Who, What, Why: Is Beaujolais Nouveau making a comeback?

Wine is poured from a bottle of Beaujolais Nouveau Image copyright Getty Images

Beaujolais Nouveau Day was once a national event in the UK. Is it making a comeback, asks Justin Parkinson.

It's as much a part of 1980s folklore as massive mobile phones, shoulder pads and personal organisers. On the third Thursday of every November the City of London was awash with celebrations for the arrival of Beaujolais Nouveau from France.

Getting hold of the recently pressed, light red wine as quickly as possible became an annual event. It was usually served chilled.

The Beaujolais Run meant teams competing to be the first to get the first case of Nouveau from Paris to London. One year it got even more "Eighties" than normal, the winner being a Harrier jet. Bars, restaurants, pubs and off-licences held tastings, sometimes lasting all day, as events spread around the UK.

"Sales of Beaujolais Nouveau reached a peak in the late 1980s," says Anne McHale, master of wine at Berry Bros and Rudd. "It was a huge success based on marketing. But it declined in the 1990s when too many producers jumped on the bandwagon and the quality declined, getting weaker and more acidic."

McHale says focusing on Nouveau damaged the reputation of Beaujolais's better-quality products, in the way "Blue Nun did with German wines". Only now are people starting to return to other Beaujolais, which are often sold under the names of individual villages, such as Fleurie, she adds.

Image copyright Getty Images
Image caption Beaujolais Nouveau wine is poured into the wine spa at the Hakone Yunessun spa in Hakone town, Japan

Japan is the biggest export market for Nouveau, buying almost 60 million litres last year. UK interest might not be at its peak, but something seems to be stirring. Last year the country imported 2.27 million litres - more than two and a half times the amount for 2012. Marks and Spencer, which launched a "carbon-neutral" version of Nouveau, reported a 300% increase in sales.

The celebrations have always been commercially motivated. Beaujolais, a sub-region of Burgundy north of Lyon, started promoting its freshly pressed wines as "Nouveau" in 1951. The release date was moved ahead of those for rival wines to maximise publicity. The uncorking of bottles just after midnight became a cause for street parties.

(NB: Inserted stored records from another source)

| Crystal | Space group | Method | λep | lab value |
|---|---|---|---|---|
| Bi2Ti | Fddd | linear response in r²SCAN | 0.34 | - |
| LaPdSi | P-6m2 | linear response in PBEsol | 0.96 | - |
| MoTi | Cmmm | linear response in PBEsol | 0.75 | - |
| CdNa2Pb | F-43m | linear response in PBEsol | 0.23 | - |
| AsHPd | Imma | linear response in PBEsol | 0.75 | - |
| BeCu | Cmcm | linear response in PBEsol | 0.32 | - |
| W2Si | I4/mcm | linear response in PBEsol | 0.56 | - |
| Ti3Cd2 | I4/mmm | linear response in PBEsol | 0.35 | - |
| CuS2 | R-3m | linear response in PBEsol | 0.45 | CuS2 (Pa-3): electron–phonon coupling constant = 0.47 (by McMillan's formula, from Tc and the Debye temperature) |
| BaIrSi3 | I4mm | linear response in r²SCAN | 0.48 | - |
| Be3CuMo2 | P63/mmc | linear response in PBEsol | 0.20 | - |
| In3Yb | Pm-3m | linear response in PBEsol | 0.21 | - |
| Ac2PdTl4In4 | P4/mmm | linear response in PBEsol | 0.50 | - |
| C2PdTh2 | I4/mmm | linear response in r²SCAN | 0.27 | - |
| As3BNb4 | R3m | linear response in PBEsol | 0.31 | - |
| BBaIr2P | I4mm | linear response in r²SCAN | 0.23 | - |
| Zr3Cd2 | I4/mmm | linear response in PBEsol | 0.47 | - |
| LaPRh | P63/mmc | linear response in PBEsol | 1.56 | LaPRh (I41md): electron–phonon coupling constant = 0.52 |
| Ba2Si6Sr | P-3m1 | linear response in PBEsol | 0.36 | - |
| C4Y | Cmcm | linear response in r²SCAN | 0.38 | - |
| L12 Rh3Th | - | linear response in PBEsol | 0.31 | - |
| AgNaPb5 | P4/mmm | linear response in PBEsol | 0.57 | - |
| LaThPt2Si2 | P-6m2 | linear response in PBEsol | 0.94 | - |
| La2SI | R-3m | linear response in PBEsol | 0.52 | - |
| Ca2H5Rh2 | P4/mmm | linear response in r²SCAN | 0.17 | - |
| PSiTa | P4/nmm | linear response in PBEsol | 0.27 | - |
| TiCu4Ag | F-43m | linear response in PBEsol | 0.65 | - |
| Ta4Cu3 | P6/mmm | linear response in PBEsol | 0.55 | - |
| BLaN | Cmcm | linear response in PBEsol | 0.61 | - |
| AgAu4Sr | F-43m | linear response in PBEsol | 0.35 | - |
| HfTcTi | I4mm | linear response in PBEsol | 0.95 | - |
| CaSn | Cmcm | linear response in PBEsol | 0.40 | - |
DFT results

MgVI4 (C2/m), spins up-up-down / r2SCAN+D3(BJ) / maximum local spin moment: 2.548 μ_B / total energy difference ΔE relative to the FM-initialised state: 2.453 meV per V atom
FeGaI6 (Cm) / PBEsol0 / maximum local spin moment: 3.826 μ_B
IrPO2F6 (Cmmm) / LDA / maximum local spin moment: 1.138 μ_B
Sr2IrO4 (P4/mmm) / PBEsol / maximum local spin moment: 1.508 μ_B [measured: Sr2IrO4 (I41/acd): ordered moment = 0.208 μB (for Ir, at 4 K, by neutron diffraction, on a single crystal)]
MnGe4S5 (I4), spins alternating (101) planes / SCAN+rVV10 / maximum local spin moment: 4.301 μ_B
C14H24N2NiO15P4 (C2/c), +2% biaxial strain in the (001) plane / r²SCAN / maximum local spin moment: 1.687 μ_B
magnesiochromite (magnesium chromite) / DSH (remark: not the ground state) / maximum local spin moment: 2.960 μ_B [measured: ordered moment = 2.2 μB (spinel, for Cr)]
LaMnSbO6 (P312), at 9 GPa / HISS / maximum local spin moment: 2.752 μ_B
YFe3B4O12 (R32), at 16 GPa / HSE06 / maximum local spin moment: 4.272 μ_B
ScVCr2O6 (R3) / LAK (remark: not the ground state) / maximum local spin moment: 2.928 μ_B
Mn2SbN (P-6m2) / HSEsol (remark: not the ground state) / maximum local spin moment: 4.191 μ_B
Cs3CrO8 (I-42m) / revTPSS / maximum local spin moment: 1.159 μ_B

Simulation summary

Calculations on Ru₂Sb₃ [R-3c] (on the lattice of Fe2Sb3) with HSE12 yield a calculated band gap of 0.00 eV.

The run to London started after wine writers Clement Freud and Joseph Berkmann held a wager in 1970 over who could get it across the Channel first. This is still going, although competitors vie to transport it via the shortest route rather than in the shortest time, to ensure road safety.

"Nouveau has improved," says Beaujolais Run director Rob Bellinger. "Because of global warming the wine has been getting better every year. In the old days really it was like drinking vinegar."

One place that's never tired of Beaujolais Nouveau Day is Swansea. "It's like a national holiday," says Becky Oliver, owner of the city's No Sign Wine Bar. "Everyone has the day off. It's always been quite big but it's growing every year."

So, with UK sales increasing, is it on the up again? "I would be pretty confident in saying that this doesn't represent a future trend," says McHale. "It's more likely to be the result of a temporary spike in retro-nostalgia. Or perhaps this entire volume is being consumed by Swansea?"